Newly discovered galaxy cluster is by far the most ancient ever detected
Astronomers have detected the most distant galaxy cluster ever discovered lurking some 11.1 billion light-years away from Earth. Named CL J1001+0220 (CL J1001), the new find indicates that galaxy clusters were formed around 700 million years earlier than previously thought.
Galaxy clusters are thought to be the largest structures in the universe bound together by the force of gravity. The clusters can be comprised of anything from a handful, to hundreds of thousands of galaxies, and have been observed to vary greatly in terms of characteristics and galaxy distributions.
Prior to the new discovery, which was made using a host of ground and space based telescopes including Hubble, Chandra, and the ESO's Very Large Telescope, only loose protoclusters had been found so far away.
Astronomy is like cosmic archaeology, in that we never observe a heavenly body as it actually exists in the present day. Instead, we see it as it appeared when the light left its source. In the case of CL J1001, we are seeing the galaxy cluster as it was roughly 11.1 billion years ago.

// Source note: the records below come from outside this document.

Calculated properties

Formula	Method	Shortest distance across [Å]	Interface dipole [eV]
FeCo (110) on top of lanthanum gallate (001), lattice match 2	r2SCAN+rVV10	2.01	1.28
Ti3AlN (111) on top of hexagonal boron nitride (0001)	r2SCAN+rVV10	2.30	1.39
Fm-3m Au(100) on R-3m ScAlCO(10-11)	r2SCAN+rVV10	2.14	2.16
Fm-3m NdTe(100) on Fm-3m CaO(100)	r2SCAN+rVV10	2.37	1.77
I41/amd Sn(110) on P21/c HfO2(111)	r2SCAN+rVV10	2.16	0.290
Cr3C (010) on top of aluminum nitride (10-10)	r2SCAN+rVV10	1.89	0.720
Fm-3m Pt(100) on P-1 HfZrO4(101) [baddeleyite (-101)]	r2SCAN+rVV10	1.97	0.874
ZrRu (100) on top of aluminum nitride (11-20), lattice match 2	r2SCAN+rVV10	2.08	-0.299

The team behind the discovery believe that the light from CL J1001 left its source soon after it made the transition from a loose gathering of galaxies to a fully formed cluster, with a core consisting of 11 massive elliptical galaxies. This stage of evolution has never been seen before, and so could prove instrumental in updating models regarding the early evolutionary paths taken by galaxy clusters.

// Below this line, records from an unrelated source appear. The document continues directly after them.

Simulation summary

## TiNb3 [P4/mmm, no. 123]
PET-OMAD-S (machine-learned potential) results
bulk modulus: 133 GPa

DFT results

| compound | system | functional | remark | (2−/−) thermodynamic transition level below the conduction band edge [eV] | (2−/0) thermodynamic transition level above the valence band edge [eV] | (2−/−) thermodynamic transition level above the valence band edge [eV] |
|---|---|---|---|---|---|---|
| O_i in amorphous InGaZnO₄ with a low mass density of 4.75 g/cm³ | at a site where it rests at charge 0 as a peroxide ion, with O bonded to Ga at 1.90 Å, In at 2.28 Å, and O bonded to Zn at 2.15 Å, In at 2.25 Å, In at 2.26 Å | HSE06 (relaxed in HSE06) | a learned potential made the glass; not checked against measurements, and a related check on crystals missed; one site in one model; includes a lasting rearrangement of the glass | 1.54 | 1.49 | 1.10 |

An analysis of the data showed that nine of the galaxies forming the core of CL J1001's were undergoing an impressive bout of star formation, with the equivalent of 3,400 Suns being created each year.

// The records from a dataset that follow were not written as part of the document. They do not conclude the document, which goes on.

First-principles data

| Compound | Symmetry | Case | Functional | Remark | Result | experiment |
|---|---|---|---|---|---|---|
| monoclinic FeNiS4 | P2/m | - | DFT (LDA) | - | bulk modulus 159 GPa | - |
| Bi3SbTe6 | Cm | sheet, 1 layer | rVV10 | doubtful: it includes the strain energy of another functional's geometry | E_form -0.09 eV atom⁻¹ | - |
| rhombohedral BiF4Rb | R-3m | - | DFT-PBEsol | - | V/N 18.2 Å³/atom | - |
| CdI2-type HfS2 | - | isolated sheet, 3 layers thick | r2SCAN+rVV10 | - | theoretical energy gap 1.42 eV | bulk HfS2 (P-3m1): band gap = 1.9 eV |
| AlCl3 | C2/m | sheet, 5 layers | PBE+D3(BJ) | - | ionisation energy 7.75 eV | - |
| CoNiSi4 | R-3m | (11-20) surface, 5.7 Å film | DFT-PBE | - | vacuum work function 4.88 eV | - |
| trigonal HgSSeZn | P3m1 | - | DFT-PBEsol | - | V/N 23.9 Å³/atom | - |
| Cu2InGaO4 | P-3m1 | - | DFT-PBE | doubtful | εs 10.4 | - |
| rhombohedral Li9N2P | R-3m | - | WC | - | hole conductivity effective mass (directional harmonic mean) 1.122 mₑ | - |
| Zr2Pt2GeSi | R3m | (11-20) surface, 8.7 Å film | DFT-PBEsol | doubtful: the gap is so narrow that the bands may be crossed or inverted | theoretical energy gap 0.06 eV | - |
| orthorhombic Ba2I2O | Ibam | - | MACE-MPA-0 (machine-learned potential) | - | Voigt–Reuss–Hill shear modulus 10.29 GPa; modulus of elasticity (Hill average) 26.91 GPa; νH 0.307 | - |
| trigonal GeSSe | P3m1 | isolated sheet, 2 layers thick | RPBE+D3 | doubtful | vacuum work function 5.42 eV | - |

"This galaxy cluster isn't just remarkable for its distance, it's also going through an amazing growth spurt unlike any we've ever seen," says Tao Wang of the French Alternative Energies and Atomic Energy Commission (CEA) who led the study.
After comparing their data with advanced computer simulations designed to model the formation of galaxy clusters, the team discovered that CL J1001 was carrying a surprising amount of mass in the form of stars contained within the core galaxies.
This could suggest that current models are wrong regarding the rate of star birth in newly formed galaxy clusters, or that CL J1001 represents a rare form of cluster seldom seen, and therefore not accounted for in present theories.
The levels of star-birth could indicate that elliptical galaxies that form the cores of clusters experience bouts of star formation that are more intense, but also significantly more short-lived than those undertaken by their cousins existing outside of a cluster. The results also cast doubt on the prevailing theory that star birth in galaxies forming the core of a cluster takes place before the galaxy joins with the larger structure.
Moving forward, astronomers will attempt to discover further examples of clusters with characteristics similar to CL J1001, which will help determine whether these traits were common in the early universe, or some kind of cosmic fluke.
A paper describing the results is published in The Astrophysical Journal.